So, I’m not that sure what the world is trying to tell me here, but in the last 24 hours I have had 3 people offer to set me up, a stranger propose to me over friendster, and 3 men hit on me in the crassest of ways. In addition, I have had an unusual wealth of friendly and interesting people approach me on the bus, in cafes, and on the street, even when I am clearly involved in something distracting, like reading or knitting.
I mean, I don’t look any different, I don’t smell any different, so the only change I can ascertain is MY complete and total indifference. Which is to say that I have never, ever, even when committed, been so massively disinterested in getting to know anyone new in a romantic way or otherwise. I have never been so absorbed by my own possibilities and the kindness and potential of my friendships. I never been so in tune with my needs as an individual.
I find myself comforted by the quietest of endeavors, the simplest of pleasures, and the most fruitful of investments. The static of discerning a new persons needs and desires sounds more like the potential for cacophony then the possibility of making beautiful music together.
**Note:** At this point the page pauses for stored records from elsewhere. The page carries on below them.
Compound; Theory; Electron barrier [eV]
V(110) on LiF(110) (rock salt structure); ML-r2SCAN+rVV10 with HSE06 band edges; 4.83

(103)-oriented Cd2TiO4 surface in P4_322, from the bulk band edges
functional: ML-DFT-HSE06
ionization energy: 6.83 eV

(111)-oriented ScAl3O6 surface in Ia-3, from the bulk band edges
functional: ML-DFT-r2SCAN
ionization energy: 7.26 eV

(001)-oriented AgCd2GaO4 surface in I-42m, from the bulk band edges
functional: ML-DFT-r2SCAN
ionization energy: 5.16 eV

Fr2VO(P2O7) in P2_1/c, (20-1) face, from the bulk band edges
functional: ML-DFT-HSE06
ionization energy: 6.42 eV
Estimates from a network trained on simulations (not first-principles results)

1. ordered Ta0.5Nb2.5As (P-4m2): ML-DFT (r2SCAN) interband ε2 (1.5 eV) 35.8
2. Ta9Cr6In6Si20Ge4 (P4/mmm): ML-DFT (r2SCAN) interband ε2 (1.5 eV) 24.7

Compound, Functional, Remark, Work per unit area to separate the interface into two free surfaces [J/m²]
P21/c MoO2(10-1) on Fd-3m C(111), ML-r2SCAN+rVV10, this method failed a lab check, 3.8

Estimates, from a fitted model

ML-estimated Debye temperature [K]
La2Ni2Al: 240
HfC0.194N0.776: 450
ZrCoCa: 250
Sc3Pd: 260
BaPd<sub>2</sub>Se<sub>2</sub>: 190
Pb1.39Bi0.61Pd (I4/mcm): 160
Y<sub>3</sub>Ir<sub>4</sub>Sb<sub>4</sub>: 230
Al<sub>6</sub>Au: 370
CaAg<sub>4</sub>P<sub>12</sub>: 340
LiAu2Si2: 250
Rh5Ga3B2: 380
Nb<sub>0.9</sub>Sb<sub>0.1</sub>: 290
Rb<sub>2</sub>GdGaGe<sub>4</sub>O<sub>12</sub>: 370
YNiGe<sub>2</sub> (Cmcm, No. 63): 340
Lu<sub>3</sub>Fe: 180
ErTiNb: 220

And don’t get me wrong. I am flattered and touched and impressed when anyone wants to get to know me. But for the first time in a long while I am realizing a resistance to investing the kind of energy I consider essential to build a relationship (of any sort) until I can balance my own energies. It’s sort of an invigorating and confusing place for someone so used to finding the outside world and it’s inhabitants so enigmatic and fascinating.
I can only assume fate has one hell of a sense of humor.